No such luck. Titanfall 2 releases as scheduled, in between two juggernaut shooters (one of which is also published by EA), and it’s a bad omen for a sequel to a game that’s world-renowned for rapidly losing its multiplayer audience the first time around.
So I am admittedly skeptical whether Titanfall 2 will have a multiplayer community in a few months. Respawn’s biggest ploy is that all upcoming maps and DLC will be free, and it’s admittedly enticing. But we’ll see.
With that bit of bookkeeping out of the way: Let’s talk specifics.
Titanfall 2 is still primarily a multiplayer game. Sure, there’s an actual campaign to play this time, but the game’s roots lie in the dual infantry-and-mech combat established by the first outing.

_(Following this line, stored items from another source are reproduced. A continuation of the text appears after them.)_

Computed values

When Cd2MgS3 in P-3m1 (under biaxial strain of -1% in the (0001) plane) is calculated with r²SCAN+D4, the calculated energy gap is 1.38 eV.

We ran DFT (LDA) on B2Cu2SSe3 in C2 and found that its hole effective mass (harmonic mean over directions) is 0.334 m_e.

When CuGeAsTe in R3m is calculated with DFT (r2SCAN) (remark: metallic, and in good metals electrons carry most of the heat; the lattice part leaves out scattering by electrons, so may be too high), the κel at room temperature from the Wiedemann–Franz relation is 15.00 W/(m·K), the lowest optical phonon frequency at Γ (imaginary shown as negative) is 49.31 1/cm, the average lattice thermal conductivity at room temperature is 12.20 W/(m·K), the phonon thermal conductivity κph in the plane normal to c at room temperature is 12.45 W/(m·K), the c-axis phonon thermal conductivity κph at room temperature is 11.70 W/(m·K) and the isotopically pure lattice thermal conductivity κ_pure at room temperature, averaged over x, y and z is 12.60 W/(m·K).

We ran DFT-PBEsol on Al2Cu3Ru in Cmmm (cell parameters taken from NiCu3Al2) (remark: without LO-TO splitting) and found that its ω_max(Γ) is 374 1/cm.

We ran DD-r²SCANH+SOC on Br5Cs4Tl in I4 (under biaxial strain of -0.5% in the (001) plane) and found that its calculated energy gap is 6.05 eV.

When As2Ni2Sr in I4/mmm (under biaxial strain of +3% in the (100) plane) is calculated with DFT-PBEsol, the volume is 17.9 Å³ per atom.

We ran DFT (r2SCAN) on LaPtPdAu in Pmmm and found that its N(E) within ~0.2 eV of EF is 0.263 states/eV per atom, its average vF is 5.292 10⁵ m/s, its direction-averaged ωp is 3.876 eV and its (ρλ)_avg over directions is 26.06 10⁻¹⁶ Ω m².

When S3Se3Sn4 in P2/m is calculated with hybrid DFT (HSE06) (remark: doubtful: it includes the strain energy of another functional's geometry), the energy relative to the composition-weighted average of Sn2Se3 and Sn2S3 in their R-3m forms is 7.573 meV/atom.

Calculated properties

With r2SCAN+rVV10, we obtain for Hg2LiKI6 (space group R-3) a ΔEf of -0.77 eV atom⁻¹. With r²SCAN, we obtain for NpLiN2 (space group I41/amd) a ΔEf of -1.27 eV atom⁻¹.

It survives relatively unscathed. Titanfall 2 is a spectacle in action, on-foot Pilots sprinting down alleyways and running up the sides of buildings while hulking Titans shoot oversized rockets and lasers at each other in the streets below. It’s a dynamic I loved in the original, and I’ve been happy to sink some hours into a sequel.
Some of the beta’s more egregious changes have been rolled back, too—particularly the method by which Titans spawn. Early in the beta, Titanfall 2 had it set up so that Titans were earned only through kills, greatly reducing their prevalence. Now it’s (as far as I can tell) some combination of kills and time, with raucous three-on-three Titan battles a common occurrence.
The other big complaint coming out of the beta was that Titans no longer have shields, and unfortunately this aspect survived through release. Instead of a rechargeable shield you can now steal batteries from enemy Titans and plug them into your own for a quick repair, but it’s a huge pain to pull off and has barely factored into my matches so far. Maybe when people get more accustomed to the game we’ll see more of it.
The immediate outcome of that design decision is that Titans feel altogether too fragile. Being outnumbered is an immediate death sentence, and unless teams coordinate their Titans (which will never happen in public matches) it means easy pickings for the enemy.